He shall not feed on either earth or pelf,
But upon wisdom, and on love and virtue;
'Twixt Feltro and Feltro shall his nation be;
Of that low Italy shall he be the saviour,
On whose account the maid Camilla died,
Euryalus, Turnus, Nisus, of their wounds;
Through every city shall he hunt her down,
Until he shall have driven her back to Hell,

I can't quite understand this part of Dante's Inferno. My best guess is that Virgil is referring to Aeneas. Bad guess, but the best I have :patriot: .
Can someone explain this to me? Thanks in advance.

Wilde woman
05-03-2010, 04:34 AM
Yes, the latter part of the passage is a direct reference to the Aeneid. But the most interesting question is: who is this Greyhound? I've heard all sorts of theories on that one.

mal4mac
05-03-2010, 07:09 AM
Mandelbaum just makes the vague suggestion that the greyhound is some future movement or person that will defeat the she-wolf of avarice. (Others suggest he may be referring to a hoped for good Pope. - keep on waiting :)
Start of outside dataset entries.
Computed values

crystal, symmetry, system, experimental value, functional, result
Ag1 F6 Ru1, "R3̄, #148", -, -, r²SCAN+rVV10, volume 14 Å³ per atom
Hg2 Mg1 Se3, "Imm2, #44", -, -, r²SCAN+rVV10, shear modulus 14 GPa; Young's modulus 38 GPa
Cr1 Na1 Se2, "R3̄m, #166", -, "ordered moment 2.3 μB (for Cr, neutron diffraction), saturation moment per atom 0.75 μB (single crystal, in a saturating field, 2 K, SQUID magnetometry)", DFT-PBE, largest atomic moment 2.88 μB; magnetisation 0.41 T; lead of parallel spins over the best other order 0.0 meV per magnetic atom
triiron silicide, "P6₃/mmc, #194", -, Fe3Si (Fm-3m): saturation moment per atom 1.2 μB (saturation magnetization), DFT-r2SCAN, net magnetic moment 1.8 μB per atom
As1 Cs3 Li3 Sb1, "R3m, #160", -, -, DFT-r2SCAN, formation energy -0.6 eV per atom
Ag1 Br6 Cs2 Fe1, "P3̄m1, #164", -, -, r²SCAN+rVV10, density 4.76 g/cm³; energy above competing phases 13 meV/atom; cohesive energy 3.09 eV/atom
C5 Hf1 Ho1 Ta3, "Cm, #8", -, -, DFT-PBE, volume 12 Å³ per atom
Tl2Ag3InTe4, Pmn21, -, -, r²SCAN+rVV10, shear modulus 14 GPa; Young's modulus 36 GPa
LaB3O6, R3, -, "LaB3O6 (monoclinic, C2/c): density 4.18 g/cm³ (single crystal)", DFT-r2SCAN, density 5.08 g/cm³; energy above competing phases 25 meV/atom; cohesive energy 6.91 eV/atom
Be1 Li1 Sb1, "P6₃mc, #186", -, -, r²SCANh, formation energy -0.4 eV per atom
stannous iodide, "Pnma, #62", -, -, r²SCAN+rVV10, volume 39 Å³ per atom
leningradite PbCu₃V₂O₈Cl₂, -, -, -, DFT-r2SCAN, largest atomic moment 0.67 μB; magnetisation 0.00 T; lead of parallel spins over the best other order -11 meV per magnetic atom
F3 Rb1, "R3̄m, #166", -, -, B3LYP, calculated least direct gap 4.77 eV; density 2.32 g/cm³
Ba2 Fe3 Na1 O7, "R3, #146", -, -, DFT-r2SCAN, volume 16 Å³ per atom
Cu1 Li1 Mn2 P2, "P4̄m2, #115", transition: Néel, -, "r²SCAN fit to orders, mean field", mean-field Néel temperature by the fit to orders 1426 K
Lu1 Mg3 Pt3 Sn2, "Amm2, #38", -, -, DFT-PBE, density 9.84 g/cm³; energy above competing phases 55 meV/atom; cohesive energy 4.26 eV/atom; states at Fermi level 0.47 per eV per atom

Mandelbaum says that Camilla and Nisus are two Italic tribal leaders, and the other two are Trojan soliders. All were killed during Aeneas' campaign in Latium. Their names occur in the last books of Virgil's Aenied and symbolise the bloodshed which, providentially, led to the founding of Rome.

Mandelbaum translates "Twixt Feltro and Feltro shall his nation be;" as "his place of birth shall be between two felts" - where "felt" is a simple clothing material and refers, as pointed out in the notes, metaphorically to the temporal, earthly domain and the spiritual domain. The notes provide a longer explanation of this, and explains the geographical sense of "Twixt Feltro and Feltro "...

I'd have been lost without Mandelbaum's notes in the Everyman edition, which are uniformly superb!

Il Dante
05-03-2010, 07:55 AM
Some scholars believe that Dante left the image of the greyhound intentionally ambiguous, that there are several possible meanings (spiritual and political), and that there really isn't any way to know for sure what he meant.

Many scholars agree that this is one of the most enigmatic passages from the entire Commedia, and Dante probably made it that way on purpose.

Wilde woman
05-03-2010, 03:15 PM
mal4mac, I love Mandelbaum's translations and notes too!

Whether the Greyhound is Christ or Cangrande della Scala or Henry VII is fascinating, but ultimately - I think - unanswerable. What I'm more interested is why did Dante choose the image of a greyhound? Is it simply because a greyhound would pursue (and ultimately kill) wolves, lions, and leopards in a formal hunt?